What to do:
Using the text about the NDAA bill, answer these short questions.
(a) By what vote did the bill pass in the Senate?
(b) Which senator is shown in a video speaking against the bill on the floor of Congress?
(c) According to the President's explanation, what does he fear the bill could constrain?

───── Document text

The NDAA bill, which passed 97-3 in the Senate, would fund a huge swathe of military operations for 2012. But tucked into the bill are provisions dealing with detention of terrorism suspects that cut deeply into the Constitutionally-guaranteed rights of U.S. citizens in the post-9/11 era. Now referred to by some as the “indefinite detention bill,” it has caused a firestorm of controversy from disparate corners of government and American society.

The controversial components of the bill can be broken down into two parts. The first questionable portion of the bill (section 1031) explicitly exempts U.S. citizens, and according to Slate, states that the government would be mandated to place into military custody:

“any suspected member of Al Qaeda or one of its allies connected to a plot against the United States or its allies.. [and] would otherwise extend to arrests on United States soil. The executive branch could issue a waiver and keep such a prisoner in the civilian system.”

The second provision (section 1032), however, does not include an exemption for U.S. citizens, and would give the government “the legal authority to keep people suspected of terrorism in military custody, indefinitely and without trial.”

Outside of Congress, there has been widespread outrage that due process rights of U.S. citizens and the presumption of innocence before trial could become official casualties of “the war on terror.” The bipartisan eruption at the language in the bill, According to the Hill, is so severe and sweeping that even:

“The Obama administration has threatened to veto the Pentagon policy bill because it argues that the legislation places burdensome restrictions on federal law enforcement. [FBI Director] Mueller, Defense Secretary Leon Panetta and Director of National Intelligence James Clapper all publicly opposed the provisions in the Senate bill last month before it passed.”

On top of that, libertarian and Tea Party favorite Rand Paul has come out strongly against the bill, and even protestors of Occupy Wall Street and the Hacker collective known as “Anonymous” have expressed outrage under the assumption the NDAA could be used against them.

Here is a video of Senator Rand Paul making the case on the floor of Congress that the Senate-passed NDAA Bill would be a grave threat to the civil liberties of all Americans:

http://www.youtube.com/watch?v=DWApGqE_T-k&feature=player_embedded

 

The President, on the other hand, explained that his opposition to the bill comes from his fear that it could constrain his executive authority to deal with terrorists, which as Commander-in-Chief, currently allows him to determine whether a civilian or military trial will be held.

But the language in the NDAA would take that discretion out of the Executive’s hands, and does appear to open the door to indefinite military detention of anyone suspected by the U.S. government of being a member of Al Qaeda, the Taliban, its affiliates, or assisting any of those groups, until the end of hostilities.

──────────
───── Recorded information

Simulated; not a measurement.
{"formula": "V3Mo2B6", "space_group": "Cmmm", "property": "relaxed structure and formation energy", "method": {"name": "r²SCAN", "program": "dft", "known_error": "On alloys and other crystals with few anions or none in our tests, it missed measured formation enthalpies by 0.05 eV per atom and volumes by 1.5% on average. Its competing phases and elements may have used any of our builds. Put on one zero, their energies agreed within 0.13 meV per atom in nine of ten, but about one magnetic run in fifty ended in another state."}, "notes": ["A learned potential took the relaxation's first steps, and DFT finished it. No distortion of lower symmetry was looked for, except any that an order of spins or orbitals brings, so the crystal may be unstable against one.", "The hull is built from a list of measured and predicted phases of these elements, in the same method. Most of those were relaxed by a learned potential and then loosely by DFT, which in a few left the potential's cell as it was.", "In our tests the cohesive energies of 22 transition metals missed by 0.4 eV per atom on average, and a compound carries its elements' errors in proportion.", "The states at the Fermi level are averaged over about 0.1 eV.", "A label such as V1 counts that element's sites, in the structure's order.", "The formation energy is relative to bcc V, bcc Mo and α-rhombohedral B.", "Our list of phases has no other structure of this formula, so none was compared."], "structure": {"cell": {"a": 3.018, "b": 21.65, "c": 3.079}, "sites": [["V", "2a", 0, 0, 0], ["V", "4j", 0, 0.1963, 0.5], ["Mo", "4i", 0, 0.3824, 0], ["B", "4i", 0, 0.2729, 0], ["B", "4j", 0, 0.0831, 0.5], ["B", "4j", 0, 0.4604, 0.5]], "relaxed_in": "r²SCAN", "before_relaxation": {"source": "a calculated one, made by putting other elements into a structure from the Materials Project or the Crystallography Open Database and relaxing it with the learned potential PET-OMat", "space_group": "Cmmm", "cell": {"a": 3.026, "b": 21.73, "c": 3.095}, "sites": [["V", "2a", 0, 0, 0], ["V", "4j", 0, 0.1965, 0.5], ["Mo", "4i", 0, 0.3824, 0], ["B", "4i", 0, 0.2727, 0], ["B", "4j", 0, 0.0832, 0.5], ["B", "4j", 0, 0.4603, 0.5]]}}, "values": {"formation_energy_eV_per_atom": -0.733, "energy_above_hull_meV_per_atom": 19, "cohesive_energy_eV_per_atom": 6.41, "band_gap_eV": 0.0, "states_at_fermi_level_per_eV_per_atom": 0.5, "unenhanced_sommerfeld_coefficient_mJ_per_K2_per_mol_of_atoms": 1.17, "density_g_per_cm3": 6.76, "volume_Å3_per_atom": 9.15, "magnetic_order": "none", "dimensions_of_bonding": 3, "is_polar": false, "nearest_neighbours_Å": {"B–B": 1.71, "V–B": 2.26, "Mo–B": 2.28}, "neighbours": {"V1": "12 B (8 at 2.32 and 4 at 2.37 Å), 4 Mo at 2.96 Å and 4 V (2 at 3.02 and 2 at 3.08 Å)", "V2": "7 B (6 at 2.26 and 1 at 2.45 Å), 4 Mo at 2.75 Å and 6 V (2 at 2.77, 2 at 3.02 and 2 at 3.08 Å)", "Mo": "7 B (4 at 2.28, 2 at 2.29 and 1 at 2.37 Å), 6 V (4 at 2.75 and 2 at 2.96 Å) and 4 Mo (2 at 3.02 and 2 at 3.08 Å)", "B1": "2 B at 1.81 Å (113° apart), 6 V at 2.26 Å and 1 Mo at 2.37 Å", "B2": "2 B at 1.78 Å (116° apart), 4 Mo at 2.28 Å and 3 V (2 at 2.37 and 1 at 2.45 Å)", "B3": "3 B (1 at 1.71 and 2 at 1.78 Å), 2 Mo at 2.29 Å and 4 V at 2.32 Å"}, "lowest_mixture_of_other_formulas": [{"formula": "V3B4", "space_group": "P-4m2", "share_of_atoms": 0.636, "formation_energy_eV_per_atom": -0.882, "structure_is_from": "our own calculations"}, {"formula": "MoB", "space_group": "I4_1/amd", "share_of_atoms": 0.364, "formation_energy_eV_per_atom": -0.525, "structure_is_from": "the Materials Project"}], "energy_above_that_mixture_meV_per_atom": 19}, "notes_on_the_results": {"notes": ["No lower state came from starting with parallel or opposed spins."]}, "run_times": {"relaxation_and_ground_state": ["r²SCAN single point, 7 runs (11 atoms): from 9 s (480 k-points, light settings) to 34 s (480 k-points, spin-polarised, light settings) on 4 vCPUs (AMD EPYC), summing to 2.5 min.", "r²SCAN single point, 4 runs: from 8 s (11 atoms, 1,040 k-points) to 19 s (22 atoms, 240 k-points, spin-polarised, light settings) on 16 vCPUs (AMD EPYC), summing to 60 s.", "r²SCAN relaxation, 2 runs (11 atoms): 8 s (432 k-points, 5 steps) and 12 s (1,040 k-points, 4 steps) on 16 vCPUs (AMD EPYC).", "r²SCAN single point with band energies (11 atoms, 585 k-points, bands at 463 k-points): 10 s on 16 vCPUs (AMD EPYC).", "Together these used 34 vCPU-minutes."]}}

──────────

Solution to the exercise:
(a) 97-3
(b) Rand Paul
(c) His executive authority to deal with terrorists